■ **TASK PROMPT**: List all the words and phrases that are marked as bold with double asterisks in the text on Kullback-Leibler divergence below, in the order they appear.

■ **EXERCISE PASSAGE**:
KLD - Kullback-Leibler Divergence
=================================

.. toctree::
   :maxdepth: 3

.. contents:: Table of Contents
   :local:
   :depth: 2

The **Kullback-Leibler Divergence (KLD)** :cite:`hershey2007approximating`, also known as relative entropy, is a foundational statistical measure originating from information theory. It quantifies how much one probability distribution (the predictions, :math:`\hat{y}`) differs from a reference probability distribution (the ground truth, :math:`y`).

.. math::

    D_{KL}(y || \hat{y}) = \sum_{i=1}^{N} y_i \ln\left(\frac{y_i}{\hat{y}_i}\right)

Note: :math:`\ln` denotes the natural logarithm. The formula calculates the expectation of the logarithmic difference between the probabilities.

-------------------------------------------------------------------------------

Description
-----------

**Advantages:**
	* **Information Loss Measurement:** KLD is exceptional at measuring the exact amount of "information lost" when you use the predicted distribution to approximate the true distribution.
	* **Optimization Standard:** It is the core mathematical engine behind Cross-Entropy Loss (minimizing Cross-Entropy is directly tied to minimizing KLD), making it ubiquitous in machine learning and neural network training.

■ **DATASET EXTRACT**:
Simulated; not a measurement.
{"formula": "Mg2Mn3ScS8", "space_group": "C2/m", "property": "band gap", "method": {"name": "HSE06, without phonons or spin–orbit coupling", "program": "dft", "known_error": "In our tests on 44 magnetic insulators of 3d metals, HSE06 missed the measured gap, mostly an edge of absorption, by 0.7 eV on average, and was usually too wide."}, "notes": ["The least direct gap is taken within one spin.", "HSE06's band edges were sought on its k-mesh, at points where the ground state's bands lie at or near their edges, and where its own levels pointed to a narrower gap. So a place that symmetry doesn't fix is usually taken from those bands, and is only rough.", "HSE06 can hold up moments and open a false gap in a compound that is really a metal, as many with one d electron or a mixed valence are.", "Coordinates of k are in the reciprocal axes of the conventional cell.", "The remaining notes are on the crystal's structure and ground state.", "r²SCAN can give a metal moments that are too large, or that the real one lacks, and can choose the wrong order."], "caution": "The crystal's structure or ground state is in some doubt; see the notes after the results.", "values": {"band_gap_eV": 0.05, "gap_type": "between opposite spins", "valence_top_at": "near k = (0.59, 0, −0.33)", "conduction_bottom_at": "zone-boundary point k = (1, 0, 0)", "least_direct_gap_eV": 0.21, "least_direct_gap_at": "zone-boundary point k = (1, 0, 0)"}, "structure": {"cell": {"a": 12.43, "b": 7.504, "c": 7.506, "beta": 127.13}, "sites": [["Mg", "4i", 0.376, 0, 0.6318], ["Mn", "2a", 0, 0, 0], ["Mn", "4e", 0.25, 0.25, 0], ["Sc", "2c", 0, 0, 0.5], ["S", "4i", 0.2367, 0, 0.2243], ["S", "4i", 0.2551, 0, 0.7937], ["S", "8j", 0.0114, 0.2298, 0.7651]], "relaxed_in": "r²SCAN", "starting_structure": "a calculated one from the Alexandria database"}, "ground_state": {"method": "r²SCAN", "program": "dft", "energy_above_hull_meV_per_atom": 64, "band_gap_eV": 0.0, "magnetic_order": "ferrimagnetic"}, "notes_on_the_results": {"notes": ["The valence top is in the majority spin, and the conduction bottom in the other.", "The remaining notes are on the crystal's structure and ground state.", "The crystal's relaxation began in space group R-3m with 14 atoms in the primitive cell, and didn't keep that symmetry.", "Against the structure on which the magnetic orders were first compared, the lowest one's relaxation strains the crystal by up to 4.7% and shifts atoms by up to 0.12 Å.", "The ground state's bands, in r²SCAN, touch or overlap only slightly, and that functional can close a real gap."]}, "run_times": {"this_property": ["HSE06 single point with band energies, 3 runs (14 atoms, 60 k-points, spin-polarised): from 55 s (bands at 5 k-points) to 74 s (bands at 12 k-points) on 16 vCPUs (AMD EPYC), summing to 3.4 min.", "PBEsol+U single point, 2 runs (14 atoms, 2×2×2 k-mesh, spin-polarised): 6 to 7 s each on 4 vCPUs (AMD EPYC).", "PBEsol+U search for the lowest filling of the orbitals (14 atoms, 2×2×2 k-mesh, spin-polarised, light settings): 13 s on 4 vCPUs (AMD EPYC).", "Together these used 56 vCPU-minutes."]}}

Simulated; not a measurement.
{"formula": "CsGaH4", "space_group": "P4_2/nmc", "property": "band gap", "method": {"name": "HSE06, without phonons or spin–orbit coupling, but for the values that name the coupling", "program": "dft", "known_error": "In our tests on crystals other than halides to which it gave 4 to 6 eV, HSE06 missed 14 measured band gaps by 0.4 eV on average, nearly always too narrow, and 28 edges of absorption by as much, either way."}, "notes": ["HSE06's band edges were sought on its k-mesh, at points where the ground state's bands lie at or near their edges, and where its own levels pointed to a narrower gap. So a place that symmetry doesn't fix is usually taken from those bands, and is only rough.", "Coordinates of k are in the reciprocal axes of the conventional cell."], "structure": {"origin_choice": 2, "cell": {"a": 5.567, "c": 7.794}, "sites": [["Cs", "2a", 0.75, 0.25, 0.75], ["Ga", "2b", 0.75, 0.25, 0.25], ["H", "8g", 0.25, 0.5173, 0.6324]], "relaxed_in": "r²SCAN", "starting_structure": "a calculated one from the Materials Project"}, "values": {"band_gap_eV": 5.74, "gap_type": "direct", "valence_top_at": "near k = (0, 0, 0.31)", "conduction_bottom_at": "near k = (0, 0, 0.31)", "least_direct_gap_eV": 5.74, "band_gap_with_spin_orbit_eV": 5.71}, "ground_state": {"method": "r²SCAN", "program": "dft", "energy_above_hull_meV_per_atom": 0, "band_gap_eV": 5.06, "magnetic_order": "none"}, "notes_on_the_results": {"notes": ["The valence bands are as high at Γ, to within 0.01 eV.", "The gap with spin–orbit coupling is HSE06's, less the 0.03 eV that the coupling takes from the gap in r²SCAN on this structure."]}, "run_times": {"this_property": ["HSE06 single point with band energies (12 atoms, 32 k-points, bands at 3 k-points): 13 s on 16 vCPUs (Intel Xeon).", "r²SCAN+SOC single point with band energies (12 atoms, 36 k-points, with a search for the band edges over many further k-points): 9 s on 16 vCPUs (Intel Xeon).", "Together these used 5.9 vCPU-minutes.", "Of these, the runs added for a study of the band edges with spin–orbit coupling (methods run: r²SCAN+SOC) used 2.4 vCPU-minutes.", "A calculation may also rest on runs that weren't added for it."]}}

■ **PROBLEM SOLUTION**:
- Kullback-Leibler Divergence (KLD)
- Advantages:
- Information Loss Measurement:
- Optimization Standard: